Patty's Tupperware Lasagna

I know it's been some time since I have actually posted a recipe here. I have been busy doing videos of them instead.  But this recipe I felt like it needed to be here. I have a video of part of it, but I felt it would do better with pictures of it. So, let's go check out how and what Tupperware products I used to make my Lasagna today!

For this recipe, I used several different Tupperware products in the preparation of it. If you're wondering why? well, my oven is out! Lol So, I had to cook it in the microwave. But that's ok, because it's Texas and it's still a bit hot here. This way I didn't heat up my kitchen.
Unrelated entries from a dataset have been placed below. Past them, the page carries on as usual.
DFT results

When Cr₃Sb₅O₁₆ [#9] is calculated with r2SCAN+U, the calculated Eg (direct) is 2.52 eV.
When CsNdTe2 [P63/mmc] is calculated with DFT-HSE06 (remark: 4f levels left out), the calculated Eg (direct) is 2.26 eV and the calculated band gap including spin-orbit coupling is 1.63 eV.
When GdBiO3 [P21/m] is calculated with DFT-HSE06, the calculated Eg (direct) is 3.34 eV. Measurements on GdBiO3 (fluorite-type cubic, Fm-3m) find a band gap of 2.25 eV (powder, UV-Vis diffuse reflectance).
When Al₂ZnTe₄ [#62] is calculated with HSE06+D3, the calculated Eg (direct) is 2.08 eV, the calculated band gap including spin-orbit coupling is 1.80 eV, the ρ is 5.14 g/cm³ and the ΔE vs. competing phases is 35 meV atom⁻¹. As measured, Al2ZnTe4 (defect chalcopyrite, I-4) has a density of 4.95 g/cm³ (structure uncertain).
When Be₅Ge₂Si₃N₁₀ [#33] is calculated with DFT-r2SCAN, the calculated Eg (direct) is 5.40 eV.
When GaIn₂As₃ [#156] is calculated with DFT-HSE06, the calculated Eg (direct) is 0.33 eV and the calculated band gap including spin-orbit coupling is 0.20 eV.
We ran DFT-HSE06 on CuPS [#60] and found that its calculated Eg (direct) is 1.45 eV.
When Ca₂SiSe₄ [#62] is calculated with HSEsol, the calculated Eg (direct) is 3.41 eV, the ρ is 3.63 g/cm³ and the ΔE vs. competing phases is 6 meV atom⁻¹.
We ran DFT-HSE06 on Ca₃BaLi₆P₂N₈ [#164] and found that its calculated Eg (direct) is 2.78 eV and its calculated band gap including spin-orbit coupling is 2.21 eV.
When SrMgSn2O6 [R3] is calculated with DFT-HSE06, the calculated Eg (direct) is 3.83 eV.
When GaAcYN₃ [#15] is calculated with DFT-HSE06, the calculated Eg (direct) is 3.01 eV and the calculated band gap including spin-orbit coupling is 2.83 eV.
When ordered Sn₀.₇₅Ge₀.₂₅O₂ [#10] is calculated with DFT-HSE06, the calculated Eg (direct) is 2.87 eV and the calculated band gap including spin-orbit coupling is 2.87 eV.
When LaP3N6 [Pa-3] is calculated with DFT-HSE06, the calculated Eg (direct) is 4.77 eV.
We ran DFT-HSE06 on NbO(AsO4) [P4/n] and found that its calculated Eg (direct) is 5.07 eV.
We ran DFT-HSE06 on BiSbClF₇ [#2] and found that its calculated Eg (direct) is 5.26 eV and its ρ is 3.52 g/cm³.
We ran DFT-HSE06 on Hf₂Lu₂O₇ [#12] and found that its calculated Eg (direct) is 5.27 eV and its ρ is 10.05 g/cm³. In the lab, Hf2Lu2O7 (disordered fluorite, Fm-3m) shows a density of 9.4 g/cm³ (approximate value).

let's gather what we need.

For the sauce
1 pkg. ground Italian Sausage
1 lb. ground Hamburger
2 cans Spaghetti Sauce
1/4 of an onion
1-1/2 cups of mushrooms
2 cloves of garlic
1 Tbl. Italian seasoning
salt and pepper

For this part of my recipe I used the Tupperware Pressure Cooker to cook the sauce. Now, I simply put the meat into the pressure cook raw and seasonings. Then I used the Power Chef to chop the onion, garlic and mushrooms.  Here you can see how fine it chopped. I didn't want big pieces in my sauce.

Then I added the 2 cans of sauce and mixed it. I put the Pressure Cooker in the microwave for 20 min. I wanted all the flavors to marry together a bit longer than just cooking the meat. Meat cooks around 6 min. per pound. 

And this is what the finished sauce looked like and oh my, did it smell good!!

Cooking the Lasagna Noodles

Now, while the pressure cooker was cooling down, I put nine Lasagna noodles in the Pasta Cooker and filled it with water. With the Pasta Cooker, you cook the pasta according to package directions. So, if the box says cook 10 to 12 min, then you cook it for that amount of time. The noodles needed to cook for 12 min. And as you can see the noodles came out great! I do suggest that if you're doing lasagna, leave the water in so the noodles don't dry out. 

And this is our finished pasta!

Mixing The Cheese

I used
1 small Ricotta Cheese
1 small Cottage Cheese
1 cup Mozzarella Cheese
1 Egg
2 cups cooked Spinach (chopped)
1 Tbl. Italian seasoning
1/2 tsp salt.

I simply mixed all the cheeses, egg and spice together and then added the cooked, drained and chopped Spinach.

Now, let's put it all together!

Here I used the 3 qt. Vent-N-Serve to cook mine in. 

First layer - a little sauce on the bottom, then 3 noodles wide, sauce and then cheese mixture.
Second layer - Then I put another layer of noodles, sauce and rest of cheese,
Top layer - I put the last of the noodles and then topped with Mozzarella cheese

I made this early in the day to have ready for dinner so it went in the fridge for several hours. When ready to cook, I put my microwave setting to Sensor Heat and this will cook it at 50% power until it's heated through. If you're going to cook right after it's made in the microwave, I would suggest about 10 min as most of it will still be hot.  If you're going to cook it in the oven, then I would go for 45 min.

And here we have the finished meal!

I hope you enjoy the recipe and the products that I used making it!